Professional Development and First Year Experience (FYE)
The Professional Development and First Year Experience programs are housed within the Center for Integrated Learning Experiences (CILE) to promote best practices for integrating the academic and professional experiences, in which all students participate.
Cooperative and experiential learning is fully integrated in our academic and educational program and supports University learning outcomes. Over the course of their academic career, in cooperation with the Cooperative Education Office, students participate in professional development modules designed to allow them to reflect upon, plan for, and be intentional in their personal work experiences.
First Year Experience (FYE)
The primary goal of FYE is to build a strong foundation for student success during the time of transition from high school to college. Kettering students experience not only a personal and academic transition but also a professional transition as they embark upon their first co-op experience. FYE fosters a sense of belonging for students in the Kettering campus community and provides informative solutions for students.
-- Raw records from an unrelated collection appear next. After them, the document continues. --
DFT results

Compound & Space group & System & Functional & Remark & Result & experiment \\
\hline
gallium(III) sulfide (Ga$_2$S$_3$) & Imm2 & - & SCAN+rVV10 & - & calculated band gap E$_g$ 1.91 eV & Ga2S3 (monoclinic, Cc): band gap 3.05 eV (single crystal, 300 K, thermoreflectance) \\
silver thiophosphate (Ag$_3$PS$_4$) & P$\bar{4}$3m & - & HSE & - & lattice parameter a 5.620 Å; crystallographic density D$_x$ 4.518 g/cm^3; mean distance to the closest neighbouring atom 2.255 Å; shortest center-to-vertex distance in the Ag coordination polyhedron 2.583 Å; distance from Ag to its farthest first-shell neighbor 2.583 Å & - \\
In$_3$AlN$_3$As & Pmm2 & - & HSE & - & calculated band gap E$_g$ 0.00 eV & - \\
PbSi$_2$Ge & Cm & - & GGA-PBEsol & - & arithmetic mean of the Voigt and Reuss shear moduli 30.58 GPa; isotropic Young's modulus in the Voigt–Reuss–Hill (VRH) scheme 78.22 GPa; highest Γ-point phonon frequency of the simulation cell 442.7 cm⁻¹; PbSi$_3$–PbGe$_3$ mixing energy (C2/m endmembers as reference) 9.058 meV atom⁻¹; Poisson's ratio (Voigt–Reuss–Hill average) 0.279; speed of sound (longitudinal, polycrystalline) 4.227 km/s & - \\
K2SrCdNiS4 & Cm & - & PBEsol+DMFT & - & maximum PM-phase persistent d-shell moment 0.984 Bohr magnetons; max. instantaneous d moment 1.252 Bohr magnetons; mass enhancement m*/m 2.823 & - \\
MgGa$_2$S$_2$Te$_2$ & C2 & - & AK13 & - & electron band mass 0.54 m_0 & - \\
MgZnS2 & I-42d & - & r²SCAN & - & ε(0) 7.3 & - \\
ZrSi$_2$C$_3$ & Imm2 & biaxial ε$_∥$ = -1.2%, (100) plane & GGA-PBEsol & without LO-TO splitting & highest-frequency Γ mode without LO–TO splitting 810 cm⁻¹ & - \\
Zr$_2$P$_2$S & I4/mmm & - & rSCAN & - & average volume per atom 30.5 A^3/atom & - \\
Cu$_2$SnGeAs$_4$ & I$\bar{4}$ & - & HSE & - & ΔE$_f$ 0.01 eV per atom & - \\
GaAlWO$_6$ & P$\bar{3}$1c & - & r²SCAN & - & ε(0) 31.8 & - \\
Mo$_2$P$_3$ & P$\bar{6}$m2 & biaxial ε$_∥$ = +1.5%, (0001) plane & GGA-PBEsol & - & lowest zone-center optical phonon frequency (negative if imaginary) 142.5 cm⁻¹ & - \\
bixbyite indium(III) oxide & Ia$\bar{3}$ & - & WC & - & calculated direct band gap 1.003 eV & band gap 2.8 eV (cubic) \\
B$_4$PAsSb$_2$ & Amm2 & - & PET-OMAD-S (machine-learned potential) & - & average volume per atom 15.0 A^3/atom & - \\
InGa$_2$AlP$_4$ & R3m & - & HSE & - & calculated direct band gap 1.896 eV & - \\
SrCoF$_6$ & R$\bar{3}$m & - & GGA-PBEsol & doubtful; without LO-TO splitting & highest-frequency Γ mode without LO–TO splitting 614 cm⁻¹ & - \\
CdHgSTe & Cm & +3.6% shear deformation between [010] and [001] & GGA-PBEsol & without LO-TO splitting & highest-frequency Γ mode without LO–TO splitting 274 cm⁻¹ & - \\
NiPt3Si8 & Pm-3m & - & r²SCAN & - & crystallographic density D$_x$ 7.878 g/cm^3; mean distance to the closest neighbouring atom 2.402 Å; lattice parameter a 5.678 Å; mean distance between the nickel site and the 8 closest atoms 2.373 Å & - \\
BaMg$_2$Sb$_2$O$_8$ & R$\bar{3}$ & - & WC & - & calculated direct band gap 2.348 eV & - \\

The CILE101 First Year Foundations course provides critical information on personal, academic, and professional development for first-year students. Class discussions support student's engagement in the Kettering community, makes important connections for students to develop a sense of self-governance, and sets a foundation for both a critical thinking and reflective learning mindset. Students learn to successfully interact in the academic and cooperative work environment. Mentoring and interaction with the instructors provide support and guidance for students to be fully integrated into Kettering University. Discussions and assignments enhance student transition and acclimation to Kettering University and the workplace.
Small groups of students meet for one hour per week to discuss academic and professional development topics to enable a successful transition to Kettering University. There is an instructor along with an upper class peer mentor leading the classroom experience. A flipped classroom approach delivers relevant content as asynchronous video or text modules, allowing more time for classroom discussion. Assignments outside of class time average less than one hour per week.